## Problem statement
For this exercise, please find the lines in the entries that include the word "PBEsol" and copy them.

[Records from a dataset]
Start of Block

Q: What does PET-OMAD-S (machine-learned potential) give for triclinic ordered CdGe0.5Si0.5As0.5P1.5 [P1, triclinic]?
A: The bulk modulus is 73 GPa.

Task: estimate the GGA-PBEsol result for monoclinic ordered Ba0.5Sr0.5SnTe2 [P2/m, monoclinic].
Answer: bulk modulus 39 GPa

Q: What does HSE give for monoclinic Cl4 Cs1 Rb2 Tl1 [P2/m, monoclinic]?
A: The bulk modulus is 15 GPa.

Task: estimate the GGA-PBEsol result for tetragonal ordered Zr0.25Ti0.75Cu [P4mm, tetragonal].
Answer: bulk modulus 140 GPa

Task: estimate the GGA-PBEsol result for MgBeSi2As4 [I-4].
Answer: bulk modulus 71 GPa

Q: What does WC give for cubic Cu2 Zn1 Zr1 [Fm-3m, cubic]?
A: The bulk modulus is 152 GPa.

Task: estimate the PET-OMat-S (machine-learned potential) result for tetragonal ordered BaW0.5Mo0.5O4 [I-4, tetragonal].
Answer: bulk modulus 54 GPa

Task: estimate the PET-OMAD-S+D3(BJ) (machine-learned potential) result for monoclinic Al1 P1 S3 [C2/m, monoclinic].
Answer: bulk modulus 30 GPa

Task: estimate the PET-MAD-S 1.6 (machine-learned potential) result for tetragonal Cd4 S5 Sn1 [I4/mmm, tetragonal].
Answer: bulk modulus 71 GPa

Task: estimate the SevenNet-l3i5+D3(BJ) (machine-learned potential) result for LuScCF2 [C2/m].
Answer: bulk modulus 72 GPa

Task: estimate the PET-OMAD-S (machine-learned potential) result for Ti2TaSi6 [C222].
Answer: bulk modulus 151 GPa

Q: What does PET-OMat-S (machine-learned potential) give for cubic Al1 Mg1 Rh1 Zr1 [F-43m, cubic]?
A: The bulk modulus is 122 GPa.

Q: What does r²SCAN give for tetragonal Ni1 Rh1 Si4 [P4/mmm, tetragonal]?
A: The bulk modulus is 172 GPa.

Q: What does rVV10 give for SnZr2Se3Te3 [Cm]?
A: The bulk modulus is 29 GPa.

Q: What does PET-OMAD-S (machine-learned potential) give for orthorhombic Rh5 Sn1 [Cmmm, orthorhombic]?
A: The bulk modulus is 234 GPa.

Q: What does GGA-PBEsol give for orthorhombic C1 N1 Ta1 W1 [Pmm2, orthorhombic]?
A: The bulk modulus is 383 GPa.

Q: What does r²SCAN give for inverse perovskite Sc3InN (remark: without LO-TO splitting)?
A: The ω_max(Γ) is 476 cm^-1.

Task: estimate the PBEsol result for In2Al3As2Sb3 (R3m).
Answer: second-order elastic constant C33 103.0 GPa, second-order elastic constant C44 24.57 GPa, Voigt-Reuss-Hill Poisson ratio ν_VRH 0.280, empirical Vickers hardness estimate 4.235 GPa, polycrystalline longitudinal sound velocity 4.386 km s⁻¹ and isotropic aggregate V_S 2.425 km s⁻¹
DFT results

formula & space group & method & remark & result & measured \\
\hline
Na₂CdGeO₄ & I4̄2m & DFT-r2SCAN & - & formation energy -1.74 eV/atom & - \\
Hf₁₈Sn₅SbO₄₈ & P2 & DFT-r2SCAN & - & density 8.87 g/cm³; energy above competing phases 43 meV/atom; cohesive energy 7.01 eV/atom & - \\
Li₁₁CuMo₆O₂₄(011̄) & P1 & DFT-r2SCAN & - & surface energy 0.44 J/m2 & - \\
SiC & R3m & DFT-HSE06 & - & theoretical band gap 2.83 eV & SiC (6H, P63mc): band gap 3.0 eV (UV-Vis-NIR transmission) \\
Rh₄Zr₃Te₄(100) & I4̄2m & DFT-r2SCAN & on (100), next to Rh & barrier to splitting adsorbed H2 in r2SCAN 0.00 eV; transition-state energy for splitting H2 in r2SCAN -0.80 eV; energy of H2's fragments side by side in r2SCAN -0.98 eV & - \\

End of Block

## Reply
Task: estimate the GGA-PBEsol result for monoclinic ordered Ba0.5Sr0.5SnTe2 [P2/m, monoclinic].
Task: estimate the GGA-PBEsol result for tetragonal ordered Zr0.25Ti0.75Cu [P4mm, tetragonal].
Task: estimate the GGA-PBEsol result for MgBeSi2As4 [I-4].
Q: What does GGA-PBEsol give for orthorhombic C1 N1 Ta1 W1 [Pmm2, orthorhombic]?
Task: estimate the PBEsol result for In2Al3As2Sb3 (R3m).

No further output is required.